We arrived in Leipzig plop in the middle of a 19 day Bach Festival. That we found accommodation anywhere, let alone perfectly placed, was just another miracle. That we survived the autobahn in our little blue Peugeot, survivors of some thrill-seeking in the fast lane, was the first. Leipzig and Dresden are a mere one hours drive away (closer than Parramatta and Sydney you could say) and a good deal safer to commute. These Germans know about cars and roads. And about Bach, and Strauss.

Needless to say, the place is crawling with Bach groupies (and take that as JS, though JC is getting some gigs as well). On day one of our stay, in the street near the hotel, I'd bumped into an old friend, a colleague's widow (he died in his pool) - and would do it again two days later in the Bach Museum. Better buy a lottery ticket Mum would have said.

So Bach we went to, and both times it was organ recitals in Leipzig's most revered 'recital halls' - Thomaskirche and Nikolaikirche. It was Thomas Church where Bach was cantor, directing choir rehearsals, giving keyboard lessons, accompanist at wedding and funerals, engager of musicians, preparer of librettos, and composer of the order of one Cantata a week. Oh, and supervising the boarding school one week a month, running a small business selling sheet music and books, hiring out and maintaining instruments. And fathering quite his fair share of offspring (20 from 2 wives, though survival rates were poor).

Thomaskirche ~

Just being there was enough, but hearing what he wrote as he heard, from up high in the second gallery was pretty moving. We were literally swallowed up by a Bach Cantata, a Max Reger improvisation, a Lizt variation on a theme, a David Timm (the organist) improvisation, and as if someone knew the missing link, we did get Siegfried;s Funeral March after all. Hearing that on this organ in this church needs no further words. If I'm seeming a bit vague, it is because we had no programme notes - they had run out by the time we arrived, not that the church was full. Interestingly, because they had no more programmes, admission was now free.

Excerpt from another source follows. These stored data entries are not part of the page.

DFT results

Q: What does transition-state theory on optB88-vdW//r2SCAN+rVV10 give for the reaction [C2H3O2]* + Ru(EtCp)2 → EtCp* + [C2H3O2]Ru(EtCp)* (Ru(EtCp)2 = bis(ethylcyclopentadienyl)ruthenium) at a full inhibitor layer of acetic acid (bound by AcOH → C2H3O2* + ½ H2; 7.4 per nm²), less one molecule per cell, on bare W(110) (1.48 nm² cell, gas at 10 Pa) (remark: not checked against measurements; from a constrained structure, not a true saddle; with estimated vibrations)?
A: The log10 of the rate constant of the reaction from the adsorbed state in s⁻¹ (250 °C) is -51.3.

Q: What does transition-state theory on optB88-vdW//r2SCAN+rVV10 give for the reaction [C2H3O2]* + Ru(C6H6)(chd) → [C2H3O2]Ru(C6H6)* + chd (Ru(C6H6)(chd) = (benzene)(1,3-cyclohexadiene)ruthenium) at a full inhibitor layer of acetic acid (bound by AcOH → C2H3O2* + ½ H2; 7.6 per nm²), less one molecule per cell, on clean Ru(0001) surface (1.57 nm² cell, gas at 10 Pa) (remark: not checked against measurements; from a constrained structure, not a true saddle; with estimated vibrations)?
A: The log10 of the rate constant of the reaction from the adsorbed state in s⁻¹ (250 °C) is -11.6.

Task: estimate the transition-state theory on HSE06-D3(BJ)//r2SCAN+rVV10 result for the reaction O-H* + MoOCl4 → O-MoCl4(OH)* on amorphous MoO3 with 4.1 OH per nm² (a model of molybdenum's native oxide) (1.46 nm² cell, gas at 10 Pa) (remark: r2SCAN+rVV10 missed its lab check on sticking probabilities; an upper limit; from a constrained structure, not a true saddle; one patch of a glass that a learned potential made; with estimated vibrations).
Answer: log10 of the rate constant of the reaction from the adsorbed state in s⁻¹ (250 °C) -1.4

Q: What does transition-state theory on optB88-vdW//r2SCAN+rVV10 give for the reaction ZrCl4 → ZrCl3* + Cl* on OH-terminated amorphous HfO₂ (6.7 OH nm⁻²) (1.19 nm² cell, gas at 10 Pa) (remark: r2SCAN+rVV10 missed its lab check on sticking probabilities; includes a surface proton's move; one patch of a glass that a learned potential made)?
A: The log10 of the rate constant of the reaction from the adsorbed state in s⁻¹ (250 °C) is 5.2.

Task: estimate the transition-state theory on rev-vdW-DF2//r2SCAN+rVV10 result for the reaction WCl5 → WCl4* + Cl* at a full inhibitor layer of butanethiol (bound by BuSH → C4H9S* + ½ H2; 5.6 per nm²) on clean TiN(100) surface (1.78 nm² cell, gas at 10 Pa) (remark: not checked against measurements; from a constrained structure, not a true saddle; the inhibitors move aside, over an unknown barrier; the reference layer relaxed to a lower form; the top may be a constrained point on the way into the layer; with estimated vibrations).
Answer: log10 of the rate constant of the reaction from the adsorbed state in s⁻¹ (400 °C) -9.3

Q: What does transition-state theory on optB88-vdW//r2SCAN+rVV10 give for the reaction Mo(CO)6 → Mo(CO)5* + CO at a full inhibitor layer of isopropanol (bound by iPrOH + OH* → C3H7O* + H2O; 3.6 per nm²), less one molecule per cell, on OH-terminated amorphous Al₂O₃ (7.2 OH nm⁻²) (1.11 nm² cell, gas at 10 Pa) (remark: not checked against measurements; one patch of a glass that a learned potential made; the slab has a lower form; with estimated vibrations)?
A: The log10 of the rate constant of the reaction from the adsorbed state in s⁻¹ (250 °C) is -3.0.

Q: What does transition-state theory on optB88-vdW//r2SCAN+rVV10 give for the reaction Ru(tmm)(CO)3 → Ru(tmm)(CO)2* + CO (Ru(tmm)(CO)3 = tricarbonyl(trimethylenemethane)ruthenium) at a full inhibitor layer of butyl(dimethylamino)dimethylsilane (bound by SiMe2(nBu)(NMe2) + H* → SiC6H15* + C2H7N; 2.1 per nm²), less one molecule per cell, on OH-terminated amorphous SiO₂ (4.1 OH nm⁻²) (1.45 nm² cell, gas at 10 Pa) (remark: not checked against measurements; one patch of a glass that a learned potential made; the slab has a lower form; with estimated vibrations)?
A: The log10 of the rate constant of the reaction from the adsorbed state in s⁻¹ (250 °C) is -4.0.

Task: estimate the transition-state theory on HSE06-D3(BJ)//r2SCAN+rVV10 result for the reaction Mo(CO)6 → Mo(CO)5* + CO at a full inhibitor layer of 1,2,4-triazole (bound by triazole + NH2* → C2H2N3* + NH3; 3.4 per nm²) on amorphous Si3N4 with 4.3 NH2 and 4.3 NH per nm² (1.16 nm² cell, gas at 10 Pa) (remark: not checked against measurements; its edge-sharing tetrahedra may be unusually reactive; one patch of a glass that a learned potential made; the slab has a lower form; with estimated vibrations).
Answer: log10 of the rate constant of the reaction from the adsorbed state in s⁻¹ (250 °C) -4.6

Q: What does transition-state theory on HSE06-D3(BJ)//r2SCAN+rVV10 give for the reaction O-H* + Ru(EtCp)2 → O-Ru(EtCp)* + EtCpH (Ru(EtCp)2 = bis(ethylcyclopentadienyl)ruthenium) at a full inhibitor layer of (dimethylamino)trimethylsilane (bound by SiMe3(NMe2) + H* → SiC3H9* + C2H7N; 3.4 per nm²), less one molecule per cell, on Si(100)-(2×1), with one OH and one H on each dimer, and every OH on the same side of the row (1.18 nm² cell, gas at 10 Pa) (remark: not checked against measurements; a higher saddle may lie on the way; a spectator ligand has slipped on or left its metal; an unconfirmed saddle; with estimated vibrations)?
A: The log10 of the rate constant of the reaction from the adsorbed state in s⁻¹ (250 °C) is -29.0.

Task: estimate the transition-state theory on HSE06-D3(BJ)//r2SCAN+rVV10 result for the reaction O-[C4H12NSi]* + TiCl4 → O-TiCl3* + [C4H12NSi]Cl* at a full inhibitor layer of bis(dimethylamino)dimethylsilane (bound by SiMe2(NMe2)2 + H* → SiC4H12N* + C2H7N; 2.0 per nm²), less one molecule per cell, on OH-terminated amorphous TiO₂ (4.1 OH nm⁻²) (1.46 nm² cell, gas at 10 Pa) (remark: not checked against measurements; one patch of a glass that a learned potential made; with estimated vibrations).
Answer: log10 of the rate constant of the reaction from the adsorbed state in s⁻¹ (250 °C) 2.8

Q: What does transition-state theory on rev-vdW-DF2//r2SCAN+rVV10 give for the reaction triazole → C2H2N3* + H* (by C-H scission; triazole = 1,2,4-triazole) on clean Cu(111) surface (0.88 nm² cell, gas at 10 Pa) (remark: this method missed its lab check on sticking probabilities; with estimated vibrations)?
A: The log10 of the rate constant of the reaction from the adsorbed state in s⁻¹ (250 °C) is 2.4.

Task: estimate the transition-state theory on rev-vdW-DF2//r2SCAN+rVV10 result for the reaction O-H* + Hf(NEtMe)4 → O-Hf(NEtMe)3* + HNEtMe (Hf(NEtMe)4 = tetrakis(ethylmethylamido)hafnium) on hydroxylated ZrO₂(1̄11) in the monoclinic phase, with 4.5 bridging OH/nm² (1.33 nm² cell, gas at 10 Pa) (remark: this method missed its lab check on sticking probabilities; includes a rearrangement of the surface; with estimated vibrations).
Answer: log10 of the rate constant of the reaction from the adsorbed state in s⁻¹ (250 °C) 11.3

Task: estimate the transition-state theory on optB88-vdW//r2SCAN+rVV10 result for the reaction Ru(acac)2(CO)2 → Ru(acac)(CO)2* + acac* (Ru(acac)2(CO)2 = bis(acetylacetonato)dicarbonylruthenium) on amorphous Ta2O5 with 4.7 OH per nm² (1.27 nm² cell, gas at 10 Pa) (remark: r2SCAN+rVV10 missed its lab check on sticking probabilities; crowded by its periodic images; from a constrained structure, not a true saddle; one patch of a glass that a learned potential made; the slab has a lower form; with estimated vibrations).
Answer: log10 of the rate constant of the reaction from the adsorbed state in s⁻¹ (250 °C) -6.1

Task: estimate the PBEsol+DMFT result for Mn substituting for Fe in LiFeO3 [R-3] (1 in 8).
Answer: largest lasting moment of a d shell in the paramagnet 2.772 μB and largest instantaneous moment of a d shell 3.057 μB

Q: What does HSE give for the (110) surface plane of Rh$_2$PdZn$_3$ [P4/mmm] (8.4 Å film)?
A: The work function is 4.70 eV.

Q: What does r²SCAN give for a neutral As vacancy in MgAs2O6 [P-31m] (27-atom cell)?
A: The net spin moment of the cell is 5 μB and the largest spin moment on one atom is 0.624 μB.

Q: What does LDA give for the (11-20) surface of FeCo2Ni2 [R3m] (3.7 Å film)?
A: The magnetic moment is 1.55 μB per atom.

Task: estimate the r²SCAN result for substitutional cesium on the barium site (CsBa) in rhombohedral BaTiO$_3$ (1 in 7).
Answer: lattice constant a 5.709 Å, lattice constant c 7.031 Å, mean distance from the doped site to its 12 nearest neighbours 2.936 Å and change in volume per atom 1.573 %

Task: estimate the MS-PBEl result for the (110) surface plane of TiPdZnAl [F-43m] (10.9 Å film).
Answer: density of states within about 0.2 eV of the Fermi level 0.367 states/eV per atom

Task: estimate the optB88-vdW result for substitutional bismuth on the beryllium site (BiBe) in wurtzite-derived BeSiN$_2$ (1 in 8).
Answer: theoretical widest gap near the Fermi level 1.561 eV and theoretical gap between filled and empty levels 0.020 eV

Task: estimate the HSEsol result for substitutional erbium on the magnesium site (ErMg) in MgCN$_2$ [R-3m] (1 in 16) (remark: doubtful).
Answer: theoretical widest gap near the Fermi level 1.231 eV

Task: estimate the r²SCAN+rVV10 result for the (010) surface plane of Ag$_2$GeSSe$_2$ [Cmc2$_1$] (7.1 Å film).
Answer: surface energy 0.30 J/m²

Task: estimate the r²SCAN result for the (11-20) surface of Ti4AlC2S [P-6m2] (6.2 Å film).
Answer: work function 3.54 eV

Task: estimate the HISS result for a slab cut parallel to the (11-20) plane of YCuP (about 8 Å thick (on the ordered crystal's own axes), with Au for the outermost Cu).
Answer: theoretical band gap 0.00 eV

Q: What does r²SCAN+SOC give for the (001) surface plane of Sc$_5$Bi$_4$Se [I4/mmm] (14.6 Å film) (remark: doubtful: it includes the strain energy of another functional's geometry)?
A: The surface energy is 0.54 J/m².

Q: What does vdW-DF-C09 give for a neutral palladium-on-aluminum antisite (PdAl) in Y$_3$PdNiCuAl$_3$ [P3] (27-atom cell)?
A: The density of states within about 0.4 eV of the Fermi level is 0.690 states/eV per atom.

Task: estimate the r²SCAN+D4 result for the (100) surface plane of LaInO [P4/nmm] (6.1 Å film).
Answer: surface energy 0.84 J/m²

Q: What does GGA-PBEsol give for Au$_2$CuAg$_3$In$_8$ [P1]?
A: The formation energy is -0.09 eV per atom.

Q: What does r²SCAN give for YScGa$_6$Al$_4$N$_{12}$ [C2]?
A: The volume is 11.8 Å³ per atom.

Q: What does GGA-PBEsol give for substitutional silver on the molybdenum site (AgMo) in tetragonal BaMoO$_4$ (1 in 4)?
A: The substitution energy is 13.51 eV.

Task: estimate the GGA-PBEsol result for the (100) surface plane of Cs$_2$NiH$_4$ [I4/mmm] (9.1 Å film).
Answer: ionization energy 3.08 eV

Q: What does GGA-PBEsol give for the (110) surface plane of B19 WIr [Pmma] (5.9 Å film)?
A: The surface energy is 3.73 J/m².

Task: estimate the r²SCAN result for RuPtCuAl6 [P4mm].
Answer: lattice constant a 4.288 Å, lattice constant c 8.229 Å, density 5.724 g/cm³, mean distance to the nearest neighbour 2.528 Å and mean distance from Cu to its 10 nearest neighbours 2.566 Å

Task: estimate the GGA-PBEsol result for Fe$_4$CoPt$_2$Ni [P4mm].
Answer: transverse speed of sound in a polycrystal 2.806 km/s and elastic Debye temperature 405.8 K

Q: What does r²SCAN give for the (11-20) surface plane of WSiC$_2$ [R3m] (7.7 Å film)?
A: The surface energy is 2.06 J/m².

Task: estimate the rVV10 result for ScBi$_2$SbTe$_6$ [Pm].
Answer: hole mass (harmonic mean over directions) 0.172 m_e, shear modulus (Hill average) 18.08 GPa, Young's modulus (Hill average) 45.57 GPa and Poisson's ratio (Hill average) 0.260

Task: estimate the r²SCAN result for Mg substituting for V in Sr3V2O8 [R-3m] (1 in 4).
Answer: lattice constant a 5.552 Å, lattice constant c 20.67 Å and change in volume per atom 0.677 %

It seems a feature of the Germans (unlike the southerners who they are in the process of bailing out) that they are refreshingly honest and the default position in the event of any discrepancy about costs or quotes is that they always take the rap. For instance, once we were late into Munich by train from Budapest (the train from Budapest always runs late) and missed the night train to Paris (which usually waits but this time it was just too much). Now none of this had anything to do with the Germans, who graciously accommodated and fed us overnight. And while I don't make a habit of challenging prices, there have been a few instances this trip where their generosity of spirit and fact have been repeatedly evident.

Nikolaikirche ~

The similarities are self evident.

The organist here was Nikolaikantor Jurgen Wolf but the show stealer for me was Tamamo Saito, the gorgeous little Japanese violinist in the white organza dress who played a dazzling Lizt Fantasia from the body of the church near the main altar.